## WHAT TO WORK ON
Find "Experimentally, Cu(NO3)2 (Pmn21)" and "A: The O vacancy" in the records below. Copy the lines holding them and every line between, exactly, and no others.

## Stored data entries
------------------------------------------------------------------------

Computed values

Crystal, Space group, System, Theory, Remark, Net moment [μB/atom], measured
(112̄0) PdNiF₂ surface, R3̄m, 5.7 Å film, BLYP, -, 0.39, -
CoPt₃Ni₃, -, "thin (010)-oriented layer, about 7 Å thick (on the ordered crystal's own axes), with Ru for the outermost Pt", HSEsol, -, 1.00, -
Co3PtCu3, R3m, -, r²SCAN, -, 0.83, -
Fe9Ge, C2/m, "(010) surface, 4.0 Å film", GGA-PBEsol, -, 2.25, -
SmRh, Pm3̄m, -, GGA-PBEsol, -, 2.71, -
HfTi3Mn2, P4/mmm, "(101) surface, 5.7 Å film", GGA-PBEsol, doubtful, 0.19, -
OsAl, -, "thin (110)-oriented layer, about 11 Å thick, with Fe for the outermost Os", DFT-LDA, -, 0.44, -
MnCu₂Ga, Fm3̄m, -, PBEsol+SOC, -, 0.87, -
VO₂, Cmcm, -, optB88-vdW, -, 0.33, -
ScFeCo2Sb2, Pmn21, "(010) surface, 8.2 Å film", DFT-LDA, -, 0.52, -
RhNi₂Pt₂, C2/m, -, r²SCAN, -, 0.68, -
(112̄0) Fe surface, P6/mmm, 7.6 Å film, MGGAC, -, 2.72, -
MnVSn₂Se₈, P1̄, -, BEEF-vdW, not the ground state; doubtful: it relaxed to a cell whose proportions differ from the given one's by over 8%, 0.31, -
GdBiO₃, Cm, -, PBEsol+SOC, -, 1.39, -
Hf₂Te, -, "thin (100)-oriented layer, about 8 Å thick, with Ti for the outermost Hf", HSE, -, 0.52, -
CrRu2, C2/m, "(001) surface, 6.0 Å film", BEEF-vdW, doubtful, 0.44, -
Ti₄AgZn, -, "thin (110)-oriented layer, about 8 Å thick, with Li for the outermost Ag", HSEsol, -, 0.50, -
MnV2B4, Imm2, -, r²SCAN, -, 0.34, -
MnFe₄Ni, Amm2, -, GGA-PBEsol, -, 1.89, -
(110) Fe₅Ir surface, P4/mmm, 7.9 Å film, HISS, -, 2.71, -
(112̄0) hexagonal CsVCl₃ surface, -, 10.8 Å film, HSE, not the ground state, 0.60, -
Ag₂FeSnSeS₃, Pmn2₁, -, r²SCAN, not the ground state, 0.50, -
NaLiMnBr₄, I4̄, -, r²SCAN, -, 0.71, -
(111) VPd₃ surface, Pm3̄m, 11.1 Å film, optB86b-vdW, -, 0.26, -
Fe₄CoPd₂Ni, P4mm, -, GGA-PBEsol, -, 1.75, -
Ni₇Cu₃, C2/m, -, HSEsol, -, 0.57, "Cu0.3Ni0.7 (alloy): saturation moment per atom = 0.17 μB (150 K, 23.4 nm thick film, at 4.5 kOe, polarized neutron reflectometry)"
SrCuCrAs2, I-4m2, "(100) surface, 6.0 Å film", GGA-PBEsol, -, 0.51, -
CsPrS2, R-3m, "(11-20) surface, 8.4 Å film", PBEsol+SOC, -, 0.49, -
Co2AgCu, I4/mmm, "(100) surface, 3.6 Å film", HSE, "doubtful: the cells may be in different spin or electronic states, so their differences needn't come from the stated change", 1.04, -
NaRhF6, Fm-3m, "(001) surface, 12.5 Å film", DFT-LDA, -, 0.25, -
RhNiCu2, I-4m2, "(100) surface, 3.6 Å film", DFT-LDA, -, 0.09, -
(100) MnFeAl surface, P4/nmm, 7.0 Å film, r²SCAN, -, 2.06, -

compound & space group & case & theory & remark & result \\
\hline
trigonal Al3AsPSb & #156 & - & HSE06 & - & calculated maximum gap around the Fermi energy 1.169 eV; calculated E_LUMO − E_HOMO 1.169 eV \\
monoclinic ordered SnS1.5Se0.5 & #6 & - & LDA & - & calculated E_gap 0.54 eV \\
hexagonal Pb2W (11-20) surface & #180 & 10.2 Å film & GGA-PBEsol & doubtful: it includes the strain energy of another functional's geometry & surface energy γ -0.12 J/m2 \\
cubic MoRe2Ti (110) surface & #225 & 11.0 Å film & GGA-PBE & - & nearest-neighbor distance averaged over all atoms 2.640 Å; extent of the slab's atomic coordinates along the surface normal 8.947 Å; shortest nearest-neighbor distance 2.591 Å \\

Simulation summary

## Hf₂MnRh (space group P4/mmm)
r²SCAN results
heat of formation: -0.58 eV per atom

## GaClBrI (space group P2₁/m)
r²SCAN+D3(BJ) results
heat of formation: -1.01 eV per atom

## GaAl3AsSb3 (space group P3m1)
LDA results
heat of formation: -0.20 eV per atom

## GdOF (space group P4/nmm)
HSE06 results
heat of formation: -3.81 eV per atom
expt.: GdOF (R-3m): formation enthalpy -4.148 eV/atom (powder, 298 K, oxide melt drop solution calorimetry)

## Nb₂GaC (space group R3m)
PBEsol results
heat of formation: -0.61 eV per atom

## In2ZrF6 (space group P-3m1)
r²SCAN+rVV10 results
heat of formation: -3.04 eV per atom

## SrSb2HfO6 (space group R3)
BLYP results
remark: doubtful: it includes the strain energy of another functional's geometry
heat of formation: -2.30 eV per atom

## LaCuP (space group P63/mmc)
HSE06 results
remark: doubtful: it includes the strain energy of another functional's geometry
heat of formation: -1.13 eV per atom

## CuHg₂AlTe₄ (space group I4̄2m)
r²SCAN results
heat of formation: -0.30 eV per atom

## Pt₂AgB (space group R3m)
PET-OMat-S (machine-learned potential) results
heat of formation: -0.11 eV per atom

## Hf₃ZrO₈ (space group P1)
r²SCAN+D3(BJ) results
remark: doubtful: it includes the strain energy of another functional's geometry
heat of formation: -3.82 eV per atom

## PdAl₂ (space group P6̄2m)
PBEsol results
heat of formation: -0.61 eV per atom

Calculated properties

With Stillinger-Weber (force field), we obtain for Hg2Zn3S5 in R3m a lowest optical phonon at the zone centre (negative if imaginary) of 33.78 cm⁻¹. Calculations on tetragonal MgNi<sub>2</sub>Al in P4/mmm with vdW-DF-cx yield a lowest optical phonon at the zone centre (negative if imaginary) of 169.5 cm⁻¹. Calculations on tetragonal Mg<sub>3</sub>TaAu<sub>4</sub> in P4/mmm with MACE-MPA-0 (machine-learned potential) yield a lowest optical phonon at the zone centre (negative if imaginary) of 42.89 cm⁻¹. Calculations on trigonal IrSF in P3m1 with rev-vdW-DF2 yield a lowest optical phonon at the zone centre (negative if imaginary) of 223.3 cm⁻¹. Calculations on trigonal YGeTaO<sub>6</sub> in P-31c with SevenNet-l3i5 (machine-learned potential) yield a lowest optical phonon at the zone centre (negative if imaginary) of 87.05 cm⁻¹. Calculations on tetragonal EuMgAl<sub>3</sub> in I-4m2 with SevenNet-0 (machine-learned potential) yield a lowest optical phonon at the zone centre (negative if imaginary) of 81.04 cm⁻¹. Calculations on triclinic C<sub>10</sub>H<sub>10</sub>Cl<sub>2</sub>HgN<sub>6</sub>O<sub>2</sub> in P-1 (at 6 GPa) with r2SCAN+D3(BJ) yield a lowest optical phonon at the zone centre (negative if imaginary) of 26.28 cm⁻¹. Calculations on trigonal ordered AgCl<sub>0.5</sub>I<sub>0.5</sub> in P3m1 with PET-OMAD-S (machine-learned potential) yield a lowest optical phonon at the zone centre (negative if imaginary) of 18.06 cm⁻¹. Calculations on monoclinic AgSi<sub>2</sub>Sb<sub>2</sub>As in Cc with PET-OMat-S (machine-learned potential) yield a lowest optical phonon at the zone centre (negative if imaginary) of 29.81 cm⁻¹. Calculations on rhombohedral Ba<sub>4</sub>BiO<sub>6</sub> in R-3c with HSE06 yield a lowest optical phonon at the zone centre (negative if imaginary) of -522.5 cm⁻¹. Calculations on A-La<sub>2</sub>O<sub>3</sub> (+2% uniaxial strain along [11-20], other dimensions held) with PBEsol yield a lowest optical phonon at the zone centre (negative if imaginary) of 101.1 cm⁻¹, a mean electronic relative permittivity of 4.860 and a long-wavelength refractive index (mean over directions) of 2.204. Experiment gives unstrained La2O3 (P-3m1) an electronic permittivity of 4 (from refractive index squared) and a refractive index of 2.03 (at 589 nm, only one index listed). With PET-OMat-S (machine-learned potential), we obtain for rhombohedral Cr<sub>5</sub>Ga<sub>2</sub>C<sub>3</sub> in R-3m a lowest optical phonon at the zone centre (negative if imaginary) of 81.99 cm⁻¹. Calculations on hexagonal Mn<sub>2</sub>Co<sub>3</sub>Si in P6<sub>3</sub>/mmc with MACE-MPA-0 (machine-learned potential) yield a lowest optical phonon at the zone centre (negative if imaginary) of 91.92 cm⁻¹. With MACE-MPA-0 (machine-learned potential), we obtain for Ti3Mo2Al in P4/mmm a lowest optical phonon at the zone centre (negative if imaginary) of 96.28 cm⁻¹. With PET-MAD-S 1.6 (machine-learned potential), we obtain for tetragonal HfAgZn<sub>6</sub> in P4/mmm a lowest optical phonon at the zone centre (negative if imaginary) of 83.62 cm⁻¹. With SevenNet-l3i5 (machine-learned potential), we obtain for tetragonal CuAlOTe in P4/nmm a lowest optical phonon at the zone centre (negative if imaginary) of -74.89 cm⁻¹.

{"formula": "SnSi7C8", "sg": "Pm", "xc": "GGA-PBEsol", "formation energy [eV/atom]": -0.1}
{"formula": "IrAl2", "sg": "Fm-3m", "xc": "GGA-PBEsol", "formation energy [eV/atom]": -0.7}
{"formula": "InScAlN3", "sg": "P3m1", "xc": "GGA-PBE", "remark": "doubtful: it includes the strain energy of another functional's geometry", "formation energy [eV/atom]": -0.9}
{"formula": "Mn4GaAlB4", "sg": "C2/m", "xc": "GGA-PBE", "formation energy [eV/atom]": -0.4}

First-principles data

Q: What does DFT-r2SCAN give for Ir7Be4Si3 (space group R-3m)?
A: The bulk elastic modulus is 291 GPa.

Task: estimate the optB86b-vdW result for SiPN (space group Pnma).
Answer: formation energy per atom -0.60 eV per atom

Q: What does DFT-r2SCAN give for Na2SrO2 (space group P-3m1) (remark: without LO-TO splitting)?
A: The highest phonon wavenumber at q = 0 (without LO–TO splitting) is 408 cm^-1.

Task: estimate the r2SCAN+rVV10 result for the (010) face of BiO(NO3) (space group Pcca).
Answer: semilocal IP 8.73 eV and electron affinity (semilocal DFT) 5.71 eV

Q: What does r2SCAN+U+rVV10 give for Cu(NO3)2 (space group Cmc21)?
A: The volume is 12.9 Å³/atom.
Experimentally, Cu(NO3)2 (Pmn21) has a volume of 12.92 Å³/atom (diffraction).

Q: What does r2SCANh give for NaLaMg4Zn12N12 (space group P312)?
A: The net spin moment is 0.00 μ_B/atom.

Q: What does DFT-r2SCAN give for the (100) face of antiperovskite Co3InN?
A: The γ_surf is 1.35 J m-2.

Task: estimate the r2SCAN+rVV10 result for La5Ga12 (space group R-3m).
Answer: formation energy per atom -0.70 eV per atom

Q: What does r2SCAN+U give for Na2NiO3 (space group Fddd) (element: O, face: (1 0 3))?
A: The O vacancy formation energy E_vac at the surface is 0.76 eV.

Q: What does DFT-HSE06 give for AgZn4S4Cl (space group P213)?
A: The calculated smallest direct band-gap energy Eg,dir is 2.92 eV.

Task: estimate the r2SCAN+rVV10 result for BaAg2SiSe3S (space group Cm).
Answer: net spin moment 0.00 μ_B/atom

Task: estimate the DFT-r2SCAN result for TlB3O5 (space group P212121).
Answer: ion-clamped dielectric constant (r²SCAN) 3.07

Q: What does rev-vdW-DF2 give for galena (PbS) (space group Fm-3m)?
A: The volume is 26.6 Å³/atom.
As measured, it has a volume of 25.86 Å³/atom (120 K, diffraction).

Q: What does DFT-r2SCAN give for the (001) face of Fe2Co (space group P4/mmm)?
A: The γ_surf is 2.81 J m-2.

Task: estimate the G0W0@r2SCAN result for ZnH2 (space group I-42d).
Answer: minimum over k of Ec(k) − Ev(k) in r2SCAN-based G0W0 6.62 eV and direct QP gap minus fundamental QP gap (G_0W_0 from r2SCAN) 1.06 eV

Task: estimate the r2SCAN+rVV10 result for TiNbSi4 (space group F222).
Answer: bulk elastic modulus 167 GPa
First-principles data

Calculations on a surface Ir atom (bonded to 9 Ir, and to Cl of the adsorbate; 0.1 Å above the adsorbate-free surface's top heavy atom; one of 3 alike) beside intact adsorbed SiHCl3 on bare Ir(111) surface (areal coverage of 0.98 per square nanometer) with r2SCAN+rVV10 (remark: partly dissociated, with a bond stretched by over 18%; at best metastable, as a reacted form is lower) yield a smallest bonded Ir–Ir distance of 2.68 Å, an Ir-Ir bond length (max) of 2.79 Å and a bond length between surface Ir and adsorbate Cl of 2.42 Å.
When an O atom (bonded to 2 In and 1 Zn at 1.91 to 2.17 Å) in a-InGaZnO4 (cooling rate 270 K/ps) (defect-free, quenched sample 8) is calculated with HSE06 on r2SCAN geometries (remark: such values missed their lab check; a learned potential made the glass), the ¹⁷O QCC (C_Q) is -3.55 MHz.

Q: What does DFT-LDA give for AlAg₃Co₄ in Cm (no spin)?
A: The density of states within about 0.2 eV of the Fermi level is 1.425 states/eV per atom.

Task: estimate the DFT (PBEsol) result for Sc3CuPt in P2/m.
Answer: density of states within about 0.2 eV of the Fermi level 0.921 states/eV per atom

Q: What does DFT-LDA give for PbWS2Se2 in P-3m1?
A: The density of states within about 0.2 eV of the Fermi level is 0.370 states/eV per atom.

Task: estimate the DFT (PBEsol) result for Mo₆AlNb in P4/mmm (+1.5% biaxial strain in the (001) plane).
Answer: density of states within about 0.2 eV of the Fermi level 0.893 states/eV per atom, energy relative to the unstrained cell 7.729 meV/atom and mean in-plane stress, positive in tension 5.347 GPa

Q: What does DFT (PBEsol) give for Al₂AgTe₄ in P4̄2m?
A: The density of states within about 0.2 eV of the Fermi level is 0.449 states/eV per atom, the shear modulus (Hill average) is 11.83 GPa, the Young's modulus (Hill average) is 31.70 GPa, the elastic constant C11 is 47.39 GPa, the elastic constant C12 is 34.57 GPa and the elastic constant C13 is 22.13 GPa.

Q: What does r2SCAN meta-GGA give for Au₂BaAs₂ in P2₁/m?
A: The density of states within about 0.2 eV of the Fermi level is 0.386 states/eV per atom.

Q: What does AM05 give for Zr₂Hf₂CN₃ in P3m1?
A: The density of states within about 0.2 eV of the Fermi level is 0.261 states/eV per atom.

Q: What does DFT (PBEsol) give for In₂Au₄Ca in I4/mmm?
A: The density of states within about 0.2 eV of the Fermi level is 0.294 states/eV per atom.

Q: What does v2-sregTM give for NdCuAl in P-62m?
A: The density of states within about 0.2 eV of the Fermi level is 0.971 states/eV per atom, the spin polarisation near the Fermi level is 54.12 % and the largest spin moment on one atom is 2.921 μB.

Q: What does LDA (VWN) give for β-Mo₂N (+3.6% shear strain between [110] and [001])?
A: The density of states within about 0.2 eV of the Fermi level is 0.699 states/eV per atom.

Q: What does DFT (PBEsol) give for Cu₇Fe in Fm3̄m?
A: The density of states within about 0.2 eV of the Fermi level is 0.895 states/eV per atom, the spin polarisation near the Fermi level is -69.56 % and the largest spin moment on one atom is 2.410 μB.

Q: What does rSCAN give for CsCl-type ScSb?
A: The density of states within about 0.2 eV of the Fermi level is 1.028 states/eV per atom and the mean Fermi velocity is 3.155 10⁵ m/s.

------------------------------------------------------------------------

## RESPONSE TO THE EXERCISE
Experimentally, Cu(NO3)2 (Pmn21) has a volume of 12.92 Å³/atom (diffraction).

Q: What does r2SCANh give for NaLaMg4Zn12N12 (space group P312)?
A: The net spin moment is 0.00 μ_B/atom.

Q: What does DFT-r2SCAN give for the (100) face of antiperovskite Co3InN?
A: The γ_surf is 1.35 J m-2.

Task: estimate the r2SCAN+rVV10 result for La5Ga12 (space group R-3m).
Answer: formation energy per atom -0.70 eV per atom

Q: What does r2SCAN+U give for Na2NiO3 (space group Fddd) (element: O, face: (1 0 3))?
A: The O vacancy formation energy E_vac at the surface is 0.76 eV.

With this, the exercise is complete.